Lynching in America / The Lynching of Lloyd Warner

Lynching in America / The Lynching of Lloyd Warner

ID: MO1933112801
Name(s) of People Lynched: Lloyd Warner
Number of People Lynched: 1
Race: Black
Gender: Male
Lynching Date(s): 1933-11-28
Year Marker Erected: 2023
Erected by: Equal Justice Initiative and Buchanan County Community Remembrance Project
City: Saint Joseph
County: Buchanan
State: Missouri

Marker Text: On November 28, 1933, a mob of at least 5,000 white men, women, and youths lynched Lloyd Warner, an 18-year-old Black teenager, in St. Joseph. The mob seized Lloyd from the county jail at 5th and Jules streets, where he was being held on suspicion of a reported assault of a white woman.

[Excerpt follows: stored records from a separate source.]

| Crystal | Symmetry | Case | Functional | Remark | Result |
|---|---|---|---|---|---|
| reaction Ru(dmbd)(CO)3(g) + 6 Al(C2H5)3(g) → RuAl6(s) + dmbd(g) + 9 C2H4(g) + 9 C2H6(g) + 3 CO(g) | - | dmbd: 2,3-dimethylbutadiene | r2SCAN+rVV10//rev-vdW-DF2 | this method missed its lab check, putting depositions too far uphill | electronic reaction energy 2.19 eV; reaction free energy with each gas at 1 bar (200 °C) -7.42 eV; reaction free energy with each gas at 1 bar (300 °C) -9.29 eV; reaction free energy with each gas at 1 bar (400 °C) -11.11 eV |
| H-terminated Si(001)-(2×1) with a nearby top-layer P atom (one atom, nearest equivalent site not bonded to the reaction site) | - | reaction H* + H* → H2(g) (recombinative desorption) at neighbouring atoms of two dimers in one row (Si-H and Si-H), P with no H attached, in-plane cell area 2.36 nm2 | transition-state theory on HSE06-D3(BJ)//r2SCAN+rVV10 | r2SCAN+rVV10 missed its lab check on barriers | log10 of the rate constant of crossing the barrier in s⁻¹ (400 °C) -3.0; log10 of the rate constant of crossing the barrier in s⁻¹ (600 °C) 0.9; log10 of the rate constant of crossing the barrier in s⁻¹ (800 °C) 3.4; log10 of the rate constant of crossing the barrier in s⁻¹ (1000 °C) 5.1 |
| the aqueous reaction HF + GeH2(OH)(SiH3) → H2O + GeH2F(SiH3) | - | undissociated molecules at 1 mol/L in pure water, no explicit solvent | PBE0-D3(BJ)/SMD//B3LYP-D4 | checked against only a few measurements; the continuum hydrates HF too weakly | Gibbs energy of reaction at 25 °C -29.1 kJ/mol |
| amorphous SiO2 with 4.1 OH per nm² | - | N atom (in C6H14NSi; bonded to 2 C and Si; accepting an H bond from O) of the adsorbed product of the step O-H* + SiMe3(NC4H8) → O-SiMe2(NC4H8)* + CH4, coverage 0.69 per nm² | HSE06 ΔSCF on r2SCAN+rVV10 geometries | not checked against measurements; one small patch, and a learned potential made the glass; the surface is metastable, as it has a lower form; the product may have lower forms | core-level N 1s binding-energy shift (relative to N bonded to 2 C and Si in gaseous SiMe3(NC4H8)) 0.90 eV |
| tetragonal Ir3Si (iridium silicide) | I4/mcm | - | rev-vdW-DF2 | - | highest phonon frequency, without LO-TO splitting 432 cm-1; zero-point energy 0.034 eV/atom; vibrational entropy at 298 K per mole of formula units 130.0 J/(mol K) |
| tetragonal (P42/nmc) Hf0.75Zr0.25O2 with La on 6.25% of the cation sites and compensating vacancies on 1.56% of the O sites | - | stress-free, one quasi-random Hf23Zr7La2O63 cell | r2SCAN | the same calculation in r2SCAN+rVV10 missed its lab check; the tetragonal cell is distorted, and is tetragonal only on average; the cell is held, and may deform if free; linear only in small fields | mean static permittivity (at fixed strain) 31.5; lowest principal static permittivity (at fixed strain) 24.7; middle principal static permittivity (at fixed strain) 34.3; highest principal static permittivity (at fixed strain) 35.6 |
| tetragonal intermetallic Al3Ti | I4/mmm | Si on the Al site (Si_{Al}), Al site (2b) in the TiAl3-type structure | r2SCAN | not checked against measurements | formation energy relative to that of Si's most stable site (extreme Al-rich limit, where a native defect costs no energy) 0.00 eV; formation energy relative to that of Si's most stable site (extreme Ti-rich limit, where a native defect costs no energy) 0.00 eV; formation energy relative to that of Si's most stable site (chemical potentials midway between their two extremes) 0.00 eV |
| amorphous In-Zn oxide (In:Zn = 1:5) | - | In atom (with a share of the trapped electrons; neighbours O at 2.19, 2.20, 2.23 and 2.28 Å; nearest metal Zn at 2.91 Å; 1.93 Å from the defect) at an O vacancy (charge 0; the missing O was bonded to 3 In; nearest metals In at 1.8 Å, In at 1.9 Å, In at 2.3 Å, Zn at 3.1 Å and Zn at 3.2 Å) | HSE06 ΔSCF on r2SCAN geometries | not checked against measurements; a learned potential made the glass | core-level In 3d binding-energy shift (relative to its element's mean in the defect-free film) 0.11 eV |
| gas-phase reaction of W(CO)5 with SiH4 giving the oxidative-addition product WH(SiH3)(CO)5 | - | - | ωB97X-D3(BJ) | the bond is only partly broken in the product | Hirshfeld charge on the W in the product -0.01 e |
| single Cu adatom at a close-packed step on Cu(100) with Co in every other edge site | - | - | transition-state theory on r2SCAN+rVV10 with PBEsol's prefactor | this method missed its lab check on barriers; the added element's arrangement is assumed | rate per path of hopping on the terrace (25 °C) 130 s⁻¹; rate per path of hopping on the terrace (100 °C) 16000 s⁻¹; rate per path of hopping on the terrace (250 °C) 4e+06 s⁻¹; rate per path of hopping on the terrace (400 °C) 8.6e+07 s⁻¹ |
| amorphous Ga2O3 | - | Ga atom (bonded to 4 O; 3.73 Å from the defect) at an O vacancy holding two H (charge 0; as two H on metals; the missing O was bonded to 3 Ga; nearest metals Ga at 1.8 Å, Ga at 1.8 Å, Ga at 2.5 Å, Ga at 3.1 Å and Ga at 3.5 Å) | r2SCAN | not checked against measurements; a learned potential made the glass; with the core hole its sign may differ | initial-state Ga 1s binding-energy shift (relative to its element's mean in the defect-free film) 0.22 eV; initial-state Ga 1s binding-energy shift (relative to the same atom without the defect) 0.04 eV |
| bare AlN(10-10) | - | C atom (in CH3AlCl; bonded to 3 H and Al) of reacted AlMe2Cl (split into CH3AlCl (on Al and N) and CH3 (on Al)), coverage 1.08 per nm² | PBEsol ΔSCF on r2SCAN+rVV10 geometries | its lab check passed, but had no case like this; other products may be lower | core-level C 1s binding energy (from the vacuum level of the adsorbate-free surface, calibrated to one measured line) 288.48 eV |
| GaS monolayer, free-standing, with one top-side S point vacancy and one Zn atom | - | - | r2SCAN+rVV10 | not checked against measurements; a trap on the path costs more to leave | barrier to pass through the sheet from where it lands (from above) 1.42 eV; barrier to pass through the sheet from where it lands (from below) 1.28 eV |
| the gas-phase dissociation Ga(CH2tBu)Cl2 → GaCl2 + CH2tBu | - | - | B2GP-PLYP-D3(BJ)//ωB97X-D3(BJ) | not checked against measurements | bond dissociation energy at 0 K 3.16 eV |
| diamond cubic Si | - | pair made of substitutional S and substitutional Au (S_{Si}–Au_{Si}), charge -1, atom: Au with 3 Si at 2.34 Å and 1 S at 2.73 Å, part of the defect | r2SCAN ΔSCF | such values missed their lab check, which had only other elements; the reference defect: the ground state's spin is unsure; one k-point can split like atoms by about 0.3 eV; the frozen core may make Au's shifts too large | initial-state part of the Au 4f shift (relative to Au on Si's site at charge -1) -1.09 eV |
| decomposition of adsorbed SiBr(CH3)3 to adsorbed SiBr(CH3)2 and adsorbed CH3 on the Mo(110) surface | - | - | harmonic transition-state theory on RPBE//rev-vdW-DF2 | the path may rise further; only an estimate, as no saddle converged; further bonds break past the saddle | log10 of the reaction probability per collision from the gas (300 °C) -15.2 |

Race-based suspicion in this era often targeted Black men and boys after reports of crime, especially those involving white women. Suspicion alone was enough for many white people to presume the guilt of Black people, even in the absence of evidence or due process. Although Lloyd maintained his innocence, the mob besieged the jail for three and a half hours with torches, battering rams, iron pipes, and logs, intent on lynching him. When soldiers arrived in two tanks, the mob resisted, and the soldiers abandoned their duties. Once the mob broke into the jail, the sheriff chose to hand Lloyd over, despite a legal duty to protect him. The mob brutally beat and mutilated Lloyd before white youths hanged him from a tree. Mob members collected pieces of Lloyd’s clothing as “souvenirs” before burning his body. The crowd took pictures next to his remains. Lloyd’s mother was forced to bury her son with no funeral, “no mourners, no ministers, and no flowers.” Despite her efforts to sue the police for handing Lloyd over to be lynched before thousands of witnesses, no redress was given to Lloyd’s family, and no one was held accountable for his lynching.